Lambson: It was meant to be a credible threat, something that both sides would so want to avoid that they would feel compelled to leave the can-kicker-down-the-roader in the closet and actually deal with spending issues. The problem is that it isn't credible because although everyone agrees that some programs are far more important than others, there isn't general agreement on which those are.
Bagley: Mutually assured destruction only works as deterrence if you're dealing with rational actors. All bets are off if one side is crazy. This is a story about how Republicans stopped worrying and learned to love the sequester. I know, here I go again blaming Republicans. Aren't both sides equally at fault? No. As this Ezra Klein column makes crystal clear, the Republican position is completely nuts.
Lambson: The so-called fiscal cliff was avoided two months ago by an agreement whereby those who want government to grow got tax increases on the wealthy in return for a promise to discuss spending cuts later. You are accusing the Republicans of not being willing to compromise when they have already compromised.
Bagley: The problem with the GOP is that it believes its own talking points. OK, one of its problems. They tell themselves that revenue was "off the table" (I really hate that expression) after the fiscal cliff. Obama and the Democrats made no such promise. Republicans also yammer to themselves that Obama is not open to spending cuts when it is right there in bold type on the White House website.

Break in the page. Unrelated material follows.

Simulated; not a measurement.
{"formula": "Ta6FeAs2", "space_group": "P-62m", "property": "plasma frequency and Fermi velocity", "method": {"name": "r²SCAN", "program": "The DFT code and BoltzTraP2 26.3.1", "known_error": "In our tests on 28 metals, its plasma frequencies missed the measured ones by 13% in the median and were mostly too high, most of all in the magnets Fe and FeSn, at 1.7 and 2.6 times the measured."}, "notes": ["BoltzTraP2 interpolated the bands from 168 irreducible k-points. The sums over the Fermi surface are at 300 K, without spin–orbit coupling. The plasma frequency is Drude's, unscreened. All electrons are taken to have one mean free path λ, which isn't calculated. Correlations that make electrons heavier are left out.", "These are the figures of the magnetic order that is given, and can change much with that order.", "The remaining notes are on the crystal's structure and ground state.", "r²SCAN puts the magnetic metals Cr, Fe and Co too low in energy beside many of their compounds, so one that has been made can seem unstable, most of all where that element is among its competing phases."], "caution": "The crystal's structure or ground state is in some doubt; see the notes after the results.", "structure": {"cell": {"a": 7.052, "c": 3.414}, "sites": [["Ta", "3f", 0.4086, 0, 0], ["Ta", "3g", 0.7516, 0, 0.5], ["Fe", "1a", 0, 0, 0], ["As", "2d", "1/3", "2/3", 0.5]], "relaxed_in": "r²SCAN", "starting_structure": "a calculated one from the Alexandria database"}, "values": {"plasma_frequency_eV": 3.14, "rms_fermi_velocity_1e5_m_per_s": 3.16, "resistivity_times_mean_free_path_1e-16_ohm_m2": 16.7, "lowest_plasma_frequency_eV": 2.93, "highest_plasma_frequency_eV": 3.51, "resistivity_times_mean_free_path_along_best_axis_1e-16_ohm_m2": 14.0, "resistivity_times_mean_free_path_along_worst_axis_1e-16_ohm_m2": 18.4}, "ground_state": {"method": "r²SCAN", "program": "dft", "energy_above_hull_meV_per_atom": 76, "magnetic_order": "antiferromagnetic", "kind_of_order_is_decided_in_this_method": false}, "notes_on_the_results": {"notes": ["The plasma frequency is 2.93 eV in the ab plane and 3.51 along c, with a root mean square of 3.14. On their own k-mesh, these sums have 0.61 states per eV and atom at the Fermi level.", "The resistivity times λ is 18.4 × 10⁻¹⁶ Ω m² in the ab plane and 14.0 along c, with a harmonic mean of 16.7.", "The remaining notes are on the crystal's structure and ground state.", "The magnetic order is undecided, since the lowest states are too close to rank with confidence. DFT often gives a metal weak moments that the real one lacks, so this one's may not be real."]}, "run_times": {"this_property": ["r²SCAN single point with band energies, 5 runs (18 atoms, 392 k-points, spin-polarised): from 67 s (bands at 32 k-points) to 3.6 min (bands at 320 k-points) on 16 vCPUs (AMD EPYC), summing to 11 min.", "BoltzTraP2, band interpolation and Boltzmann transport, 3 runs (18 atoms, 22 bands): from 5 s (32 irreducible k-points) to 8 s (168 irreducible k-points) on 4 vCPUs (AMD EPYC), summing to 19 s.", "Together these used 2.9 vCPU-hours."]}}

Boehner claimed he got 98 percent of what he wanted in the 2011 budget showdown. The Bush tax cuts were made permanent law for 99.7 percent of the U.S. in the fiscal cliff, and all that Republicans can whine about is that the richest of the rich will have to pay a little more on reported income above $450,000. Despite expressing concern about the deficit, the real agenda of the GOP is clear from its actions: Protect the uber-wealthy and their tax deductions for yachts and private jets at all costs.
Lambson: Almost nobody in either major party is open to spending cuts, unless you count increasing spending more slowly than the unsustainable rates they have been advocating. Class warfare rhetoric just gets in the way of meaningful dialogue on what the government should be doing and how it should be doing it. I would argue, for example, that the Wars on Poverty, Drugs, Afghanistan, and so on and on and on, have been ineffective, and they ought to be reconsidered. They contribute a lot more to our fiscal problems than the cost of a few yachts. Instead of tackling real issues, politicians and certain cartoonists build on pervasive class envy to shift the debate to whether the wealthy deserve their wealth. The more important long term issues are loaded into the can-kicker-down-the-roader. In short, the debate is about how to fund government business as usual instead of whether government business ought to be as usual.
Bagley: More and more of the wealth of this nation is being concentrated in fewer and fewer hands. Closing tax loopholes favored by the rich wouldn't hurt the economy and would bring down the deficit. That's not envy. That's math.
Last week's Top Comment is from builderjohn: The GOP has been so determined to scuttle the Obama Presidency however, that smart has been off the table for the last four years.